That's so long as the student also attains an industry-based competency certification or shows they are likely to succeed on an industry-based competency test or are ready for "continued meaningful engagement" in their program of study.
The future of the Keystone exams more broadly has been a topic of discussion in the General Assembly. The graduation requirement had been scheduled to take effect for the class of 2017, but legislators postponed that until 2019. A bill in the Senate proposes eliminating the exams altogether.
Under current law, once it takes effect, students who fail to score "proficient" on a Keystone exam twice, or once during 12th grade, could graduate by completing a substitute known as a project-based assessment.
The legislation for students in career and technical education provoked none of the partisan rancor often on display at the Capitol. Both the House and the Senate passed the bill unanimously. Democratic Gov. Tom Wolf signed it into law at a ceremony that included Republican House Speaker Mike Turzai, the legislation's prime sponsor.
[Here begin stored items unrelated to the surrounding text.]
# A fitted model's guesses for known or invented materials (not simulated directly)

ML-DFT (r2SCAN) predicts that FePd14V(212) surface (P4/mmm, tetragonal) has an E_surf of 1.72 J/m2. ML-DFT (r2SCAN) predicts that Si5Y2 (Pmmn, orthorhombic) has a shear modulus G of 59 GPa. ML-r²SCAN+rVV10 gives a neutral Se vacancy in CsLiSe (P4/nmm) (Se-rich) a defect formation enthalpy ΔHf of 4.85 eV. ML-DD-RSH-CAM predicts that the N vacancy (VN) in Al2CdN4Sn (Pc, monoclinic) (remark: further charges may be stable) has a (+1/0) charge transition level above the VBM of 3.06 eV. ML-DFT (r2SCAN) predicts that L12 Rh3V (remark: without LO-TO splitting) has a highest phonon wavenumber at q = 0 (without LO–TO splitting) of 230 cm-1. ML-hybrid DFT (HSE06) gives Al on Cu's site in CuSO4 (Pnma) (remark: further charges may be stable) a (0/−1) charge transition level above the VBM of 3.54 eV. ML-r²SCAN+rVV10 with HSE06 band edges gives GeAsSe(001) covered by SrPd2(110) (remark: this method failed a lab check) an n-type Schottky barrier of 1.02 eV. ML-r²SCAN+rVV10 predicts that amorphous Hf60Mo40 oxide (remark: a learned potential made the glass) has a formation energy per atom of -3.08 eV per atom. ML-r²SCAN with HSE06 band edges predicts that an As-on-Mn antisite (AsMn) in As2BaFeMn (I-4m2, tetragonal) (in the growth limit that most favours this defect) (remark: further charges may be stable) has a ΔHf (EF = E_VBM + Eg/2) of 1.73 eV. ML-DFT (r2SCAN) predicts that AlAuBa2N (P4/mmm, tetragonal) has a predicted electronic band gap of 0.00 eV. ML-DFT (r2SCAN) predicts that AlAuHf4N2(10-11) surface (P-6m2, hexagonal) has an E_surf of 1.90 J/m2. ML-DFT (r2SCAN) gives a single sulfur impurity atom in Ag an E_sol relative to the pure solute element of 0.40 eV. ML-r²SCAN+rVV10 predicts that Fe(110) on CaSb2O6(11-20) (remark: this method failed a lab check) has a work of separation (WoS) of 2.90 J/m2. ML-DFT (r2SCAN) predicts that ZrO2 with a Ti3Au metal gate (remark: a learned potential made the glass; this method failed a lab check) has a metal gate effective work function of 3.80 eV. ML-hybrid DFT (HSE06) predicts that ThTe5 (Cmcm) has a predicted electronic band gap of 0.03 eV. ML-DFT (r2SCAN) predicts that a-P0.56S0.31Se0.13 (remark: a learned potential made the glass) has a static relative permittivity of 7.7.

Estimates from a network trained on simulations

When CeNi<sub>2</sub>Rh<sub>2</sub> (P4/nmm) is calculated with ML-DFT-r2SCAN, the Drude plasma energy ħΩ_p is 3.07 eV.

NbIr/CdS(10-10) interface by ML-r2SCAN with HSE06 band edges (remark: this method failed a lab check) => n-type barrier height 0.11 eV
RhSi(111) [P213] contact on MgTe2(100) [Pa-3] by ML-r2SCAN+rVV10 with HSE06 band edges (remark: this method failed a lab check) => n-type barrier height 1.13 eV
NaEu6Ag2IrCl23 (P2/m) by ML-r2SCAN+rVV10 => estimated bandgap 0.00 eV
Al0.375Ga0.625As0.8125Sb0.1875/In0.625Ga0.375As0.125P0.875 heterojunction (substrate: InAs(110)) by ML-HSE06 with spin–orbit coupling (remark: this method failed a lab check) => conduction band step from Al0.375Ga0.625As0.8125Sb0.1875 to In0.625Ga0.375As0.125P0.875 -0.19 eV
interface between Ag(111) and SnO2(101) (rutile type) by ML-r2SCAN+rVV10 (remark: this method failed a lab check) => work of interfacial separation per unit area 1.28 J m⁻²
amorphous Si0.53Ti0.47O2 by ML-r2SCAN+rVV10 (remark: a learned potential made the glass) => elastic modulus (E) 71 GPa
amorphous As71Se23Te6 by ML-HSE06 (remark: a learned potential made the glass) => estimated band gap (tail states excluded) 1.74 eV
BiCu2F6 (C2/m), (011) surface by ML-r2SCAN => E_vac − EF 5.50 eV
## Zn3TeS2 (Cc)
ML-HSEsol results
electronic permittivity: 6.1

## As₆Ir₂O₉S₉ (P6₃/m)
ML-HSE06 hybrid DFT results
electronic permittivity: 4.5

## Bi3TaO7 (P-1)
ML-r2SCANh results
electronic permittivity: 5.5

## BiGa₄In₁₂P₁₅ (Cmc2₁)
ML-HSE06 hybrid DFT results
electronic permittivity: 10

## FeLaO₆SnZn (Pc)
ML-HSE06 hybrid DFT results
electronic permittivity: 4.4

## Cu₁₆Mo₇O₃₂Ru (P1)
ML-HSE06 hybrid DFT results
electronic permittivity: 5.1

## Ac₂O₆TiZn (P4̄m2)
ML-HSE06 hybrid DFT results
electronic permittivity: 4.6

## As₂In₉Sb₃Se₂Te₇ (P1)
ML-r2SCAN+rVV10 and PBEsol+U results
electronic permittivity: 13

Output of a DFT surrogate for known or invented materials

MnAlF7 (P21); ML-r²SCAN+U; hole effective mass mh* 15 mₑ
Estimates, from a fitted model

Columns: ML-estimated band gap energy [eV]; ML-estimated Debye temperature [K]
Sr6HfS9 2.7, 279
cubic Cd4PdSeS4 (F-43m) 1.6, 209
K0.16Rb1.84W3Se3O16 3.6, 266
La2Tm3Ga2Fe3O15 2.1, 456
RbBi2.82Ba0.18Se5 0.56, 154
AlCu0.99Ag0.01S2 3.5, 380
Ba3CoP2O9 3.6, 374
Ba5Bi1.6Sb0.4O10 2.1, 274
MnS0.2Te2O4.8 3.1, 269
Li6Ni0.75Mg0.25Br8 3.6, 230
NaRbMgS2 3.9, 276
ZnGa2SiSb4 0.9, 276
Mn0.95Hg0.05SbSe 0.9, 207
AgInTeO 0.8, 167
Pb0.78Ag0.22Se 0.37, 157
Cs2LiYBr6 5.9, 154
Al0.21Ga0.79CuTe2 1.4, 227
Gd2FeGaO6 2.6, 468
Rb0.97Cs0.03Cd2InSe4 2.1, 159
RbPBa0.4Pb0.6O4 4.5, 280
Gd2Te5O13 3.8, 286
Tl2SeS3 1.7, 152
Pb2.7Ba0.3Mn2O7 1.9, 290
Cs3ErCl6 6.8, 148
Gd1.87Tb0.13O3 5.4, 376
Lu2Se3 2.4, 216
Li6Pt2O7 2.3, 422
Ge0.07Sn0.93S 1.1, 223
Cd4Ga2I3 2.2, 144
Zn2SnSe4 1.8, 227
K3In3Si7Se20 2.4, 186
Al0.45Cd0.59Sb0.41Te0.55 1.7, 195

ML-r2SCAN+rVV10 with HSE06 band edges gives In on Se's site in AgPTeSe3 (P21/m) (remark: further charges may be stable) a transition level above valence band (+1/0) of 0.37 eV.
Properties predicted by machine learning for possibly hypothetical materials (not first-principles results):

We ran ML-r2SCAN meta-GGA on YSb (space group Fm-3m) and found that its G is 40.5 GPa.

Within ML-r2SCAN, the (100) surface of tetragonal strontium zirconium trioxide (SrZrO$_3$) (I4/mcm, No. 140) is found to have an adsorption energy of F by r2SCAN of 0.04 eV.

The (100) surface of PtIr4 (C2/m) was studied in ML-RPBE, where its adsorption energy of H by RPBE equals -0.47 eV.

1. PbHfO<sub>3</sub>/KTaO<sub>3</sub> heterojunction on a (001) Sr<sub>0.5</sub>Ca<sub>0.5</sub>HfO<sub>3</sub> substrate: an ML model of a dielectric-dependent hybrid + SOC (remark: this method failed a lab check) electron barrier from the first layer into the second -0.4 eV
2. monoclinic Y<sub>2</sub>Si<sub>2</sub>O<sub>7</sub> [P2<sub>1</sub>/m], Sb incorporated on the Si sublattice (Sb<sub>Si</sub>): ML-r²SCAN with HSE06 band edges (remark: further charges may be stable) transition level above valence band (0/-1) 3.9 eV
3. orthorhombic Ge<sub>3</sub>TeIr<sub>6</sub>Pt<sub>2</sub> [Fmmm], (001) surface plane: ML-r2SCAN work function 4.6 eV
4. orthorhombic YPd [Cmcm], (010) surface plane: ML-r2SCAN surface energy 1.0 J/m²
5. orthorhombic Sc<sub>5</sub>Zn<sub>3</sub>In<sub>10</sub>Ga<sub>3</sub> [Amm2]: ML-r2SCAN estimated band gap 0.0 eV
6. Al<sub>0.5625</sub>Ga<sub>0.4375</sub>As<sub>0.8125</sub>P<sub>0.1875</sub>/Al<sub>0.3125</sub>Ga<sub>0.6875</sub>As<sub>0.4375</sub>Sb<sub>0.5625</sub> heterojunction on a (001) In<sub>0.375</sub>Al<sub>0.625</sub>As substrate: ML-HSE06 + SOC (remark: this method failed a lab check) hole barrier from the first layer into the second -0.6 eV
7. BiTa7O19 [P-6c2], C on O's site, in the growth that favours it most: ML-r²SCAN with HSE06 band edges (remark: further charges may be stable) formation energy with Fermi level in mid gap 3.1 eV
8. scandium indium fluoride (ScInF6) [R-3, #148]: ML-r2SCAN (remark: without LO-TO splitting) highest zone-center phonon 607 cm⁻¹
9. FePd(101)/SrGa<sub>4</sub>O<sub>7</sub>(001) interface: ML-r²SCAN+rVV10 with HSE06 band edges (remark: this method failed a lab check) electron barrier 1.2 eV
10. NiB(010) covered by PdCu<sub>3</sub>(100): ML-r²SCAN+rVV10 (remark: this method failed a lab check) work of separation 3.2 J/m²
11. cubic EuBr<sub>2</sub> [Fm-3m]: ML-r2SCAN bulk modulus 30 GPa
12. 4H-SiC covered by amorphous Nb<sub>0.6</sub>P<sub>0.4</sub>O<sub>2.5</sub>: ML-r²SCAN with hybrid band edges (remark: a learned potential made the glass; this method failed a lab check) electron barrier 0.6 eV
13. monoclinic Cs<sub>4</sub>NaAgBi<sub>2</sub> [C2/m], (001) surface plane: ML-r²SCAN+rVV10 surface energy 0.2 J/m²
14. hexagonal Eu<sub>7</sub>Cl<sub>2</sub>F<sub>12</sub> [P-6]: ML-r2SCAN formation energy -3.8 eV per atom
15. Ag4HgGe2S7 [Cc], Cr on Ge's site, in the growth that favours it most: ML-r²SCAN with HSE06 band edges (remark: further charges may be stable) formation energy with Fermi level in mid gap 1.0 eV
16. trigonal K<sub>2</sub>Pd<sub>2</sub>Sn [P-3m1]: ML-optB86b-vdW estimated band gap 0.0 eV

"Our students in career and technical education will be able to use skills they've learned in career and job readiness programs to demonstrate the depth of their knowledge, rather than an exam that does not reflect the education they've received or the career they're going into," Wolf said.
Kurt Kiefer, administrative director of the Northern Westmoreland Career and Technology Center, said in an interview he had feared that students who did not pass the Keystone exams would have been pulled from their vocational studies in order to do remedial academic work.
The center offers programs in auto mechanics, carpentry, computer technology, cosmetology, culinary arts, health occupations and welding, among other fields.
In some of the fields, the workforce is aging, Kiefer said.
"If we're trying to create a new working class, or a skilled labor class, and 50 percent of them have to go back to take academic classes, it really wasn't a very good formula for success for the state," he said.
The Pennsylvania Chamber of Business and Industry supports alternative graduation requirements for career and technical students, said Alex Halper, director of government affairs.
"We do hope that once this law is implemented, it's not misused by school districts to allow any students to move on without attaining a level of proficiency that is necessary to succeed in career or higher education or whatever paths the student chooses," he said.
The change won praise from the president of the Pennsylvania State Education Association, the largest teachers union in the state.
"With passage of this law, Gov. Wolf and state lawmakers have recognized what teachers serving students in career and technical education programs have been saying for a long time," PSEA President Jerry Oleksiak said in a statement. "Graduation decisions should be based upon students' entire academic records, rather than the results of a single standardized test."